How Being Different Makes a Difference

Dear Caroline,

I know how different you are from so many other girls. I see how they act, what they wear, the cursing. I have an idea what goes on.

I’ve read the articles and seen the TV news, all about cursing and sex and drinking, all about getting pregnant and catching AIDS. So much stupidity flourishes out there. I know how you might have turned out, going to public schools as you have, mostly in Queens, then Manhattan.
But no. You’re you, after all, and Mom is Mom, and what you were always destined to be, above all, is a little lady. No small accomplishment, that.

Ladies are in short supply these days. Now, by the word “lady” you may think I mean a woman in a hoop skirt who enjoys high tea with her pinkie out.

No. I’m talking about a basic sense of propriety and manners and culture.

You know how to order in a restaurant without sounding like you think the waitress is beneath you.
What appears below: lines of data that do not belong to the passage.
RuB2(110) [Pmmn]/SrZrN2(10-14) [R-3m] by ML-r²SCAN+rVV10 with HSE06 band edges (remark: this method failed a lab check) → n-SBH 0.0 eV
Dy(10-10) [P6_3/mmc]/CdTe(110) [F-43m] by ML-r²SCAN+rVV10 with HSE06 band edges (remark: this method failed a lab check; 4f levels left out) → n-SBH 0.0 eV
P4/mmm CoPt(100) on Pnma YCuS2(001) by ML-r²SCAN+rVV10 with HSE06 band edges (remark: this method failed a lab check) → n-SBH 1.0 eV
As(0001) [R-3m]/K2SiF6(111) [Fm-3m] by ML-r²SCAN+rVV10 with HSE06 band edges (remark: this method failed a lab check) → n-SBH 4.8 eV
P-3m1 TiSe2(0001) on Pm-3m CsAu(110) by ML-r²SCAN+rVV10 with HSE06 band edges (remark: this method failed a lab check) → n-SBH 1.3 eV
TiAlN2(001) [P4/mmm] [rock salt (100)]/BaHCl(001) [P4/nmm] by ML-r²SCAN+rVV10 with HSE06 band edges (remark: this method failed a lab check) → n-SBH 0.2 eV
Co2MnSi(111) [Fm-3m]/AgCuS(100) [Cmcm] by ML-r²SCAN+rVV10 with HSE06 band edges (remark: this method failed a lab check) → n-SBH 0.5 eV
TiSe2(0001) [P-3m1]/ZnAs2(100) [P2_1/c] by ML-r²SCAN+rVV10 with HSE06 band edges (remark: this method failed a lab check) → n-SBH 0.9 eV
Ru(10-10) [P6_3/mmc]/NdOCl(001) [P4/nmm] by ML-r²SCAN+rVV10 with HSE06 band edges (remark: this method failed a lab check; 4f levels left out) → n-SBH 2.2 eV
Li(111) [Im-3m]/CaMg2Sb2(0001) [P-3m1], lattice match 2 by ML-r²SCAN+rVV10 with HSE06 band edges (remark: this method failed a lab check) → n-SBH 0.2 eV
I41/amd Mo2N(001) on Pm-3m Sr3BiN(110) by ML-r²SCAN+rVV10 with HSE06 band edges (remark: this method failed a lab check) → n-SBH 0.6 eV
ThGe(100) [Fm-3m]/WSe2(0001) [P6_3/mmc] by ML-r²SCAN+rVV10 with HSE06 band edges (remark: this method failed a lab check) → n-SBH 0.4 eV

You know how to make conversation in all kinds of company, and to cite your accomplishments without seeming to brag.

You speak with clarity and courtesy, and know the meaning of “please” and “thank you.”

You’re no stranger to Broadway theater and Lincoln Center and the city’s great museums, restaurants and landmarks.

You can hold your own with anyone.

I’m proud my daughter is a lady, just as you should be. A lady through and through, just like your mother and her mother before her – a third-generation lady. It’s a tradition well worth carrying on.

Sometimes different is good. Sometimes – yes, I’m going to say it – different is even better.

P.S. — Question of the day: Is “different” better . . . or worse . . . or just different?